COAL: The Brougham Antidote, Part 3 – Fiat 128 & VW Rabbit

The 1972 Fiat 128 near Lynchburg, VA. The lovely Natalie was inside the car smoking.


(first posted 9/23/2012)     As soon as I had the bucks, I traded in my ’62 Ford for a brand-new, Positano Yellow 1972 Fiat 128 two-door sedan. The Fiat set me back $2,000, but they gave me $100 for my Ford with the Italian Circus option. I financed $1,000, then paid off the car in one year at $98 bucks a month.

I truly loved the Fiat. Finally, I was able to outfit my car with all the goodies from Road & Track that one dreamed about. In Long Island City, and just a short subway ride away, was Fisher Products, purveyors of all things Abarth, including a 13-inch, leather-wrapped Momo-Abarth steering wheel (which I still have), and an Abarth exhaust system with salami-cut, chrome-tipped, dual outlets. Damn, I was stylin! Well, at least in my own mind.

With the 128 I learned how to adjust the clutch, change out front disc brake pads, remove and reinstall a distributor (a must for changing condensers) and other stuff, as my local Fiat dealer was totally incompetent. However, these skills prepared me for my next car, a VW Rabbit.

While far from perfect, the 128 was still much better than the coeval turd-like Triumphs and MGs. Sadly, an out-of-control Datsun 510 ran into my Fiat, on a snowy road in Kensington, MD, one winter’s eve. Total City. Actually, not all that bad: State Farm gave me $900 for a six-year old car infested with the dreaded tin worm and suffering from the Blue Exhaust Syndrome, a result of a couple of trips to Texas and New Mexico from Connecticut. (Seventy-five mph in an 1,100cc Fiat comes out to 4,300 rpm–and FOR HOURS ON END!)

Terminal wreck damage.


So now it was time for a new car. What would it be? My wife had bought a new ’74 Datsun B 210, one of the crappiest cars ever inflicted on the buying public. A real tumbrel. I also found Detroit’s current products truly offensive in every sense imaginable. As an industrial designer, my aesthetic sensibilities were offended six ways from Sunday by the bloated, Broughamesque excrescenses that Detroit still thought (or at least hoped) the buying public lusted after.

Thus did I buy a new 1978 VW Rabbit at a time when Olds Cutlasses with various flavors of vinyl roofs were the best-selling cars in the U.S. I splurged on two options, a sunroof and an all-vinyl interior; woo woo! And oh yes, orange paint that VW called Panama Brown.

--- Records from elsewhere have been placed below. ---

Calculated properties

We ran DFT (r2SCAN) on cubic BAs and found that its theoretical direct gap Eg^dir is 3.44 eV. In the lab, it shows a smallest direct gap of 4.12 eV (298 K, ellipsometry).
We ran hybrid DFT (HSE06) on tetragonal lithium copper tantalum telluride (Li2CuTaTe4) (P-42m, no. 111) and found that its theoretical electronic band gap is 2.1 eV.
When monoclinic cesium rubidium lead germanide (Cs3RbPb2Ge2) (C2, no. 5) is calculated with DFT (r2SCAN), the V/N is 45 Å3/atom.
We ran r2SCAN+rVV10 on Cd8SbAsP2I4 (C2) and found that its V/N is 35 Å3/atom.
When the (001) surface plane of tetragonal sodium lithium thallium antimonide (NaLiTlSb) (P4/nmm, no. 129) is calculated with DFT (r2SCAN), the surface formation energy is 0.4 J m-2.
We ran r2SCAN+rVV10 on orthorhombic CdZn3Sb2Te3 (P222_1, no. 17) and found that its V/N is 31 Å3/atom.
When tetragonal Ag3SbTe4 (I-42m, no. 121) (temperature: 300, bands: hse06, doping: 20) is calculated with Boltzmann transport with scattering in proportion to the density of states (r2SCAN's bands fitted to HSE06's, with spin-orbit coupling), the Seebeck coefficient at 300 K and an electron concentration of 10²⁰ cm⁻³ with a scattering rate proportional to the density of states is -20 μV K⁻¹ and the S (p = 10²⁰ cm⁻³, T = 300 K, τ⁻¹ ∝ DOS) is 39 μV K⁻¹.
When the (110) surface plane of tetragonal tantalum arsenide (Ta5As4) (I4/m, no. 87) is calculated with r2SCAN+rVV10, the work function Φ is 4.1 eV.
We ran DFT (r2SCAN) on hexagonal cobalt beryllium boride (CoBe6B2) (P-62m, no. 189) and found that its V/N is 8 Å3/atom.
When tetragonal ZnB2Se4 (I-4, no. 82) is calculated with DFT (r2SCAN), the rigidity modulus is 45 GPa and the Young's modulus E is 111 GPa.
We ran hybrid DFT (HSE06) on monoclinic YAsO3 (C2/c, no. 15) and found that its theoretical direct gap Eg^dir is 4.53 eV and its theoretical SOC-corrected band gap is 4.45 eV.
When orthorhombic potassium indium phosphide (K3InP2) (Ibam, no. 72) (temperature: 300) is calculated with Boltzmann equation in r2SCAN+rVV10, the isotropic average of the lattice thermal conductivity tensor at 300 K (Boltzmann transport, r2SCAN meta-GGA) is 1.16 W/(m K), the lattice thermal conductivity along the least conductive direction at 300 K (BTE, r2SCAN) is 1.04 W/(m K), the anisotropy factor κ_lat(max)/κ_lat(min) at T = 300 K from the BTE with the r2SCAN meta-GGA is 1.26, the mean relative phonon linewidth at 300 K (dispersion-corrected r2SCAN) is 3.8 % and the wave-like tunneling fraction of the lattice thermal conductivity at 300 K from r2SCAN with van der Waals corrections is 13 %.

With DFT (PBEsol), we obtain for a Ba substitutional on Na in ordered Na0.5Li0.5AlO2 [C2/m] (1 in 4) a ⟨d_NN⟩ (dopant site, 6-fold coordination) of 2.563 Å and a per-atom volume change ΔV/V_0 of 16.55 %.
Calculations on a Pt substitutional on Li in Li2PNO6 [R32] (25% Pt) with DFT (PBE) (remark: doubtful) yield a ⟨d_NN⟩ (dopant site, 6-fold coordination) of 2.362 Å.
Calculations on a Cu substitutional on Cd in monoclinic H2CdO2 (1 in 6) with DFT (PBEsol) (remark: doubtful: the result may have an error that comes from the set-up or the analysis) yield a ⟨d_NN⟩ (dopant site, 6-fold coordination) of 2.120 Å.
With DFT (PBEsol), we obtain for a Bi substitutional on W (site 1 of 2) in WN [P63/mmc] (25% Bi) a ⟨d_NN⟩ (dopant site, 6-fold coordination) of 2.787 Å and a per-atom volume change ΔV/V_0 of 21.20 %.
With DFT (PBE), we obtain for a N substitutional on O in CdFeO2 [R-3m] (25% N) a ⟨d_NN⟩ (dopant site, 6-fold coordination) of 2.242 Å and a per-atom volume change ΔV/V_0 of -1.639 %.
With DFT (PBE), we obtain for a Cd substitutional on Cu (site 2 of 2) in Cu2S3O12 [R-3] (1 in 4) a ⟨d_NN⟩ (dopant site, 6-fold coordination) of 2.301 Å and a per-atom volume change ΔV/V_0 of 2.097 %.
Calculations on a Mg substitutional on Na in Na2Ti2Sb2O [I4/mmm] (10% Mg) with DFT (PBEsol) (remark: doubtful: the result may have an error that comes from the set-up or the analysis) yield a ⟨d_NN⟩ (dopant site, 6-fold coordination) of 2.864 Å.
Calculations on In substituting for Si (next to 2 Si and 4 Ti) in Ti3WSi8 [C2] (1 in 24) with DFT (PBEsol) yield a ⟨d_NN⟩ (dopant site, 6-fold coordination) of 2.629 Å and a per-atom volume change ΔV/V_0 of 1.642 %.
Calculations on a S substitutional on Br in bromargyrite (AgBr) (1 in 16) with DFT (PBEsol) yield a ⟨d_NN⟩ (dopant site, 6-fold coordination) of 2.528 Å and a per-atom volume change ΔV/V_0 of -0.521 %.
Calculations on Sn substituting for Zr (site 1 of 2) in HfZr4N5 [R-3m] (25% Sn) with DFT (PBEsol) yield a ⟨d_NN⟩ (dopant site, 6-fold coordination) of 2.950 Å and a per-atom volume change ΔV/V_0 of 14.01 %.
With DFT (PBEsol), we obtain for Hg substituting for In (site 2 of 3) in Sc2In3AlN6 [P3m1] (16.7% Hg) a ⟨d_NN⟩ (dopant site, 6-fold coordination) of 2.819 Å and a per-atom volume change ΔV/V_0 of 5.252 %.
Calculations on P substituting for Se in NaSbSe2 [R-3m] (1 in 32) with DFT (r2SCAN) yield a ⟨d_NN⟩ (dopant site, 6-fold coordination) of 2.852 Å.
With DFT (r2SCAN), we obtain for a Be substitutional on Li in LiCr3O8 [Pnnm] (1 in 4) (remark: not the ground state; doubtful: a label or description may not fit the structure that was computed) a ⟨d_NN⟩ (dopant site, 6-fold coordination) of 2.015 Å.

Computed values

compound, case, method, remark, result
"Cl-terminated Si(100)-(2×1), one Cl per dimer atom", "etch step (*Si)GeCl3 + Cl(g) → *Si• + GeCl4(g) (Cl• breaking the last Ge-Si back bond, from the Ge side; once the site has reacted with 2 Cl2; Ge in place of the reacting Si atom), 1.18 nm² surface cell", transition-state theory on HSE06-D3(BJ)//r2SCAN+rVV10, this method missed its lab check on barriers; a lower path may exist; includes the strain of a crowded layer; semilocal DFT tends to lower or remove radicals' barriers; without the halogen atom's spin-orbit coupling, "log10 of the rate of crossing the barrier in s⁻¹ (from the gas at 1 Torr, per free site, 25 °C) -0.4; log10 of the rate of crossing the barrier in s⁻¹ (from the gas at 1 Torr, per free site, 250 °C) 1.6; log10 of the rate of crossing the barrier in s⁻¹ (from the gas at 1 Torr, per free site, 600 °C) 2.7"
α-cristobalite SiO2(101) with 4.9 single silanols per nm², "reaction O-HfCl3* + glycol → O-HfCl2(OCH2CH2OH)* + HCl (co-reactant's ligand exchange; following O-H* + HfCl4 → O-HfCl3* + HCl; the grafted Hf is bonded to one O and one OH of the surface), 1.63 nm² cell", transition-state theory on RPBE//r2SCAN+rVV10, r2SCAN+rVV10 missed its lab check on barriers; a lower path may exist; the products lie above the transition state, "log10 of the rate of crossing the barrier in s⁻¹ (from the gas at 1 Torr, per free site, 300 °C) -1.6; log10 of the rate of crossing the barrier in s⁻¹ (from the gas at 1 Torr, per free site, 400 °C) -1.5; log10 of the rate constant of crossing the barrier in s⁻¹ (from the adsorbed state, 100 °C) 5.1; log10 of the rate constant of crossing the barrier in s⁻¹ (from the adsorbed state, 200 °C) 6.6; log10 of the rate constant of crossing the barrier in s⁻¹ (from the adsorbed state, 300 °C) 7.6; log10 of the rate constant of crossing the barrier in s⁻¹ (from the adsorbed state, 400 °C) 8.3"
H-covered Si(001)-2×1, "reaction Si3H8(g) + H* → SiH3* + Si2H6(g) (exchange with a surface group; the molecule's Si atom gives one of its own H atoms to the leaving group, and takes the surface's) at a surface Ge atom next to Si, 2.36 nm² surface cell", transition-state theory on ωB97M-V//r2SCAN+rVV10, not checked against measurements, "log10 of the rate of crossing the barrier in s⁻¹ (from the gas at 1 Torr, per free site, 400 °C) -8.8; log10 of the rate of crossing the barrier in s⁻¹ (from the gas at 1 Torr, per free site, 600 °C) -6.5; log10 of the rate of crossing the barrier in s⁻¹ (from the gas at 1 Torr, per free site, 800 °C) -5.0; log10 of the rate of crossing the barrier in s⁻¹ (from the gas at 1 Torr, per free site, 1000 °C) -3.9; log10 of the rate constant of crossing the barrier in s⁻¹ (from the adsorbed state, 400 °C) -0.8; log10 of the rate constant of crossing the barrier in s⁻¹ (from the adsorbed state, 600 °C) 2.2"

DFT results

crystal & symmetry & system & functional & remark & result & experiment \\
\hline
cubic As$_{2}$Ir$_{2}$O$_{7}$ & Fd$\bar{3}$m, cubic & - & LDA & - & DOS near E$_{F}$ (about ±0.4 eV) 0.308 states/eV per atom & - \\
HfTi3Se8 & C2/m & +1.5% biaxial strain in the (001) plane & GFN1-xTB (tight binding) & doubtful: it relaxed to a cell whose proportions differ from the given one's by over 8% & DOS near E$_{F}$ (about ±0.4 eV) 1.659 states/eV per atom; strain energy E$_{s}$ 3.086 meV/atom; average of the two in-plane principal stresses (tension taken as positive) 1.707 GPa & - \\
cubic CoO & F$\bar{4}$3m, cubic & all spins aligned parallel & WC & - & DOS near E$_{F}$ (about ±0.4 eV) 1.120 states/eV per atom; spin polarisation of the electronic states near the Fermi level 12.96 %; maximum site-projected spin moment 1.587 μB & CoO (rock salt, Fm-3m): ordered moment = 3.7 μB (for Co) \\
tetragonal Zn$_{3}$Rh$_{12}$Cr & P4/mmm, tetragonal & - & HSE06 & - & DOS near E$_{F}$ (about ±0.4 eV) 0.672 states/eV per atom; spin polarisation of the electronic states near the Fermi level 10.66 %; maximum site-projected spin moment 2.995 μB & - \\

I’d considered the Scirocco, but my head grazed the roof and besides, the thing was a thousand bucks more than the Rabbit due only to its styling.

Speaking of which, the 128 was styled by Boano (an occasional designer of Ferraris), and the Rabbit by Giugiaro. Although I liked both, I was especially drawn to the subtle surface development of the 128.

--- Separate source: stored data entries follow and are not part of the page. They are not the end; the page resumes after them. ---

Calculated properties

CrNaTe2 (No. 164) | r2SCAN meta-GGA (remark: the magnetic order is undecided) | total magnetic moment per atom 0.0 Bohr magnetons per atom; vs experiment: saturation moment per atom 0.65 μB (single crystal, in a saturating field, 2 K, SQUID magnetometry)
Sn2Cd2SbP3 (No. 5) | r2SCAN meta-GGA | total magnetic moment per atom 0.0 Bohr magnetons per atom
rhombohedral Bi2Te3 (No. 166) | optB86b-vdW | total magnetic moment per atom 0.0 Bohr magnetons per atom
CaCuVO4(OH) (P212121) | r2SCAN meta-GGA (remark: the magnetic order is undecided) | total magnetic moment per atom 0.1 Bohr magnetons per atom
Ta2PtSe6 (P-31m) | r²SCAN+D4 (remark: the magnetic order is undecided) | total magnetic moment per atom 0.0 Bohr magnetons per atom
ZnAg2GeSeS3 (No. 8) | r²SCAN+rVV10 | total magnetic moment per atom 0.0 Bohr magnetons per atom
ScCuSrTe3 (No. 63) | r²SCAN+rVV10 | total magnetic moment per atom 0.0 Bohr magnetons per atom
Re3Ti (No. 71) | r2SCAN meta-GGA | total magnetic moment per atom 0.0 Bohr magnetons per atom
Mg5CuO6 (No. 12) | r²SCAN+U+rVV10 | total magnetic moment per atom 0.0 Bohr magnetons per atom
Tl2Ti4AsO24P5 (No. 5) | HSE06 hybrid DFT | total magnetic moment per atom 0.0 Bohr magnetons per atom
Fe9ZrHf2 (No. 166) | r2SCAN meta-GGA | total magnetic moment per atom 1.5 Bohr magnetons per atom
NbHfTe4 (No. 164) | r²SCAN+rVV10 (remark: the magnetic order is undecided) | total magnetic moment per atom 0.1 Bohr magnetons per atom
MgCu2GeSe4 (No. 82) | r²SCAN+rVV10 | total magnetic moment per atom 0.0 Bohr magnetons per atom
CdPd2 (No. 62) | r2SCAN meta-GGA | total magnetic moment per atom 0.0 Bohr magnetons per atom
Th3AsN3 (R3m) | r2SCAN meta-GGA | total magnetic moment per atom 0.0 Bohr magnetons per atom
Ba15PbO4F24 (Cm) | PBE0 | total magnetic moment per atom 0.0 Bohr magnetons per atom
1T-CrSe2 | rev-vdW-DF2 (remark: the magnetic order is undecided) | total magnetic moment per atom 0.7 Bohr magnetons per atom
Bi2Sc3Se (No. 194) | r²SCAN+rVV10 | total magnetic moment per atom 0.0 Bohr magnetons per atom
Hf4NbC5 (R-3m) | r2SCAN meta-GGA | total magnetic moment per atom 0.0 Bohr magnetons per atom
Sn2Ca5As6 (No. 55) | r²SCAN+rVV10 | total magnetic moment per atom 0.0 Bohr magnetons per atom
Cr4Sn3GeP8O32 (No. 8) | r²SCAN+U | total magnetic moment per atom 0.0 Bohr magnetons per atom
Cu3Ni7 (No. 166) | r2SCAN meta-GGA (remark: the magnetic order is undecided) | total magnetic moment per atom 0.0 Bohr magnetons per atom; vs experiment: Cu0.3Ni0.7 (alloy): saturation moment per atom 0.17 μB (150 K, 23.4 nm thick film, at 4.5 kOe, polarized neutron reflectometry)
Y6Se2S3 (C2/m) | r2SCAN meta-GGA | total magnetic moment per atom 0.0 Bohr magnetons per atom
TiMn2B4 (Immm) | r2SCAN meta-GGA | total magnetic moment per atom 0.7 Bohr magnetons per atom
PET-OMat-S (machine-learned potential) predicts that In4SbAs2P (P-42m, tetragonal) has a mean atomic volume of 30.5 A^3/atom.
Experimentally, ZnSe (F-43m) has a highest zone-centre phonon of 205 cm⁻¹ (zinc blende, powder, 300 K, Raman scattering). Stillinger-Weber (force field) predicts that zinc-blende ZnSe (F-43m) (remark: without LO-TO splitting) has an ω_max(Γ) of 338 cm^-1.
PBE gives Tm3Fe2Zn2 (Pnma, orthorhombic) a mean atomic volume of 19.6 A^3/atom.
PBEsol predicts that CaBGeN (P4/nmm, tetragonal) has an electronic DOS in a window of about ±0.2 eV centered on the Fermi energy of 0.177 states/eV per atom.
PBEsol gives Ti4V3N7 (C2/m, monoclinic) (-1% uniaxial strain along [100]) an electronic DOS in a window of about ±0.4 eV centered on the Fermi energy of 0.477 states/eV per atom, a ΔE vs. the undeformed cell of 1.170 meV/atom and a uniaxial normal stress (compression negative) of -4.131 GPa.
PBEsol predicts that W2MoN3 (Amm2, orthorhombic) has an electronic DOS in a window of about ±0.2 eV centered on the Fermi energy of 0.531 states/eV per atom.
PBEsol predicts that CaPbO3 (I4/mcm, tetragonal) has a mean atomic volume of 14.0 A^3/atom.
Experiment gives TiCo3 (Pm-3m) a volume of 11.80 Å³/atom (diffraction). CHGNet 0.3.0 (machine-learned potential) gives TiCo3 (I4/mmm, tetragonal) a mean atomic volume of 11.6 A^3/atom.
SevenNet-l3i5 (machine-learned potential) gives HfTiO2 (P-6) a lowest Γ-point phonon frequency excluding acoustic modes (imaginary reported as negative) of 91.91 cm^-1.
WC predicts that LaLuO3 (P3m1, trigonal) has an electron effective mass of 1.15 m_e.
rVV10 gives SnGeTe2 (Pmn21) (+1.6% biaxial strain in the (010) plane) a calculated band gap of 0.42 eV.
PBE gives Mg4GeBr4 (P-43m, cubic) a mean atomic volume of 31.1 A^3/atom.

Computed values

rhombohedral GaHfOSe2 (R3m) by r2SCAN => heat of formation -1.83 eV atom⁻¹
tetragonal CuAlSi2P4 (I-4) by HSE06 => heat of formation -0.40 eV atom⁻¹
monoclinic CrCl2 (C2/m) by r2SCAN+U+rVV10 => heat of formation -1.35 eV atom⁻¹ [experiment: CrCl2 (orthorhombic, Pnnm): formation enthalpy -395.4 kJ/mol (298 K)]
monoclinic K8FeW3O16 (P2/m) by r2SCAN+U => heat of formation -2.08 eV atom⁻¹
tetragonal ThNTe3 (P4/nmm) by r2SCAN+rVV10 => heat of formation -0.94 eV atom⁻¹
Pr23Mg4Pt7 (P63mc) by r2SCAN => heat of formation -0.59 eV atom⁻¹
triclinic KBa31Ti7PN32 (P1) by r2SCANh => heat of formation -0.99 eV atom⁻¹
Tl8RuP7O16F16 (Amm2) by r2SCAN+rVV10 => heat of formation -2.18 eV atom⁻¹
BeWO4 (Pm-3n) by HSE06 => heat of formation -2.37 eV atom⁻¹
Mg13Cu15Be5 (P3m1) by PBEsol => heat of formation -0.09 eV atom⁻¹
monoclinic NaPdP2 (C2/c) by r2SCAN => heat of formation -0.52 eV atom⁻¹
SrSbO3 (P21/c) by HSE06 => heat of formation -2.01 eV atom⁻¹
rhombohedral KCuSc2S4 (R3m) by HSE06 => heat of formation -1.71 eV atom⁻¹
tetragonal BeGa2SiN4 (I-4) by r2SCAN => heat of formation -0.98 eV atom⁻¹
trigonal Ge4TeSe3 (P3m1) by r2SCAN => heat of formation -0.18 eV atom⁻¹
rhombohedral Fe26Pt3 (R3m) by r2SCAN => heat of formation 0.01 eV atom⁻¹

On the road with my wife in South Dakota, on our way to the Black Hills in our new 1978 Rabbit.


I loved the low-end torque that Bosch K-Jetronic fuel injection gave the motor. In spite of its mere 1,457 cc, the engine felt like a V8 compared with the 1,100 cc Fiat mill. Sure, these engines were diminutive, but the Fiat probably weighed just 1,600 lbs (725 kg) versus the Rabbit’s 1,750 (794 kg). It’s all about power-to-weight, baby. Still, everything else on the Vee Dub was clunky compared with the 128. All of the Fiat’s controls felt interconnected. Its steering, brakes and transmission all felt as though they’d been designed by a team that truly understood ergonomics and sensory perception. The Rabbit was Teutonically-clunky, but nonetheless able. My beloved Momo steering wheel made the transition from the Fiat to the “Rab”.

Wife at campsite with Rab and tent. This image was taken with a tripod-mounted Olympus OM-1 with an open shutter as I walked around firing a Vivitar 283 flash unit multiple times.

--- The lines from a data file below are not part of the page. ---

the gas-phase ion-pair formation e⁻ + SnF2(OH) → SnF(OH)⁺ + F⁻ + e⁻ by PBE0-D3(BJ)//ωB97X-D3(BJ) (remark: not checked against measurements) → thermodynamic energy threshold E_thr at 0 K 9.56 eV
C2H6(a) → 2 CH3(a) over the Al/Ni-terminated NiAl(110) facet by r²SCAN+rVV10//rev-vdW-DF2 (remark: not checked against measurements) → surface reaction energy ΔE, each adsorbate in its own cell 0.72 eV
| Compound | Symmetry | Case | Method | Work function [eV] |
|---|---|---|---|---|
| WRe2Os2C2 | P63/mmc | (10-11) surface | DFT-r2SCAN | 5.20 |
| Ti2BC | C2/m, no. 12 | (20-1) surface | DFT-r2SCAN | 3.68 |
| Y2CrNiSi4 | Pmmn, no. 59 | (105) surface | DFT-r2SCAN | 4.05 |
| Ti5CrIn2 | I4/mcm, no. 140 | (100) surface | DFT-r2SCAN | 4.03 |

DFT results

When Pd₉SbTi₂ (space group No. 123) is calculated with DFT-r2SCAN, the colour CIELAB (L*) is 84, the colour CIELAB (a*) is -1, the colour CIELAB (b*) is 3 and the colour CIELAB (C*) is 3.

1. Au2LaSn2 (space group P21/m, No. 11): DFT-r2SCAN mean La-site bond distance (CN = 18) 3.682 Å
First-principles data

stannite silver zinc tin sulfide was studied in r²SCAN+rVV10, where its computed energy gap equals 0.64 eV.
distrontium iridium tetroxide [Pbam] was studied in r²SCAN, where its enthalpy of formation equals -2.12 eV/atom.
A helium interstitial in In$_2$SnS [I$\bar{4}$2d] was studied in the study of a defect (r²SCAN+rVV10, against HSE06's band edges), where its E$_{form}$ (mid-gap Fermi level, growth conditions favoring the defect) equals 0.49 eV and its midgap interstitial formation energy E$_{form}$ relative to the elemental phase equals 0.49 eV.
The (010) facet of Ba$_2$Ta$_2$O$_7$ [Cmcm] was studied in r²SCAN, where its surface formation energy equals 0.38 J/m².
The (001) surface of Cu16Cd7GeSi8Se24S8 [Cm] was studied in r²SCAN (remark: may be polar), where its surface formation energy equals 0.44 J/m².
The (110) facet of Nb$_3$Ga [P4$_2$/n] was studied in r²SCAN, where its surface formation energy equals 1.91 J/m².
A thallium-for-cadmium substitution in Mg$_2$Cd$_2$TeSe$_3$ [C2] was studied in r²SCAN+rVV10, against HSE06's band edges, where its defect donor level below the conduction band edge equals 0.87 eV, its acceptor ionization energy equals 1.71 eV, its deepest defect transition level, from the nearer of the VBM and CBM equals 0.87 eV, its photon energy ħω_max at the maximum of the defect emission band equals 0.97 eV and its classical carrier capture barrier ΔE$_b$ equals 0.43 eV.
Within MS2, BaMg$_3$Ga$_2$ [C2/m] is found to have a net magnetization of 0.00 μ_B/atom.
Within r²SCAN, the (11$\bar{1}$) facet of Ba$_9$Nb$_{10}$O$_{30}$ [P$\bar{1}$] is found to have a workfunction of 2.44 eV.
Within r²SCAN, a fluorine interstitial in Hf$_5$ZrN$_5$ [C2/m] (remark: with one N atom pushed out of its site) is found to have a partial atomic volume of a single added F atom of 4.1 Å³.
Within r²SCAN, Zr$_8$O$_3$N$_2$ [R$\bar{3}$m] is found to have an enthalpy of formation of -1.83 eV/atom.
La4Mg3In [R-3m] was studied in r²SCAN, where its mean E$_{vac}$ for a set of vacancies equals 1.16 eV.
A hydrogen interstitial in Ag$_3$Hg$_2$In$_3$Te$_8$ [P$\bar{4}$] was studied in r²SCAN+rVV10, against HSE06's band edges, where its formation energy of H_i⁺ at the VBM equals 1.12 eV.
Within r²SCAN, a neutral N vacancy in Ta5Si3N [P63/mcm] is found to have a total magnetic moment difference (cell with one vacancy minus perfect cell) of 0.00 Bohr magnetons.
Within r²SCAN, YZr$_2$Sn [Cmcm] is found to have a bulk elastic modulus of 79 GPa.
Within r²SCAN, Ga$_4$SnO$_7$ [Pmn2$_1$] is found to have an enthalpy of formation of -1.88 eV/atom.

Simulation summary

I4InK2Na (P2/m), -0.75% uniaxial strain along [010] by r2SCAN+rVV10 => mean atomic volume 40 A^3/atom
BeHg4Se5 (I-4), +2% biaxial strain in the (001) plane by DFT-r2SCAN => mean atomic volume 27 A^3/atom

The Rabbit was a much better long-distance cruiser than the Fiat, and occasionally my wife and I would remove the back seat and pack the hold with camping equipment and a cooler. At the time, our vacations were centered around how far we could go and how many states or provinces we could visit in a three-week period. The Rab was an admirable cruiser when new. My wife and I would read to each other on the road–lots of first-printing Hardy Boys and Nancy Drew books, since they were ethnically insensitive and therefore amusing. I was also adept at on-the-fly ad-libbing. Did you know that Nancy Drew was quite the slut? Then we discovered the Longarm series of adult western novels. Wow! Ten times in one day! What a stud!

On the road again.


This one was on a cross-country run from Milwaukee, WI to San Francisco; this picture was taken in the Sand Hills area of Nebraska. Yes, those are genuine Cibie Super Oscars, guaranteed to blow any stock Rabbit alternator. Still got ‘em. Given the amount of distortion, my guess is that I shot this with my OM-1 and a 21-mm lens.

Who needs an SUV? The Rabbit hatch was very commodious.


With the rear seat removed there was plenty of room for camping gear. My wife and I fabricated a tarp to cover the storage area. Genuine Naugahyde, from the skins of baby Naugas. Too cool for school.

Same trip, Milwaukee-San Francisco. Camped in either Wyoming or Utah, at the Flaming Gorge Reservoir.


May 31st but cold as hell. No campfire cooking. In the morning, I packed up as quickly as I could and drove to the first café I could find. Gazelles, or unicorns, followed me as I drove back to the paved road, perhaps to make sure that I got out and didn’t return. Later on, it was snowing as I crested the Wasatch near Park City. My descent into the Salt Lake Valley was boring: 55 mph (88 kph) on I-80, the same road I now drive at 84 mph (135 kph). Made it to Carson City that night.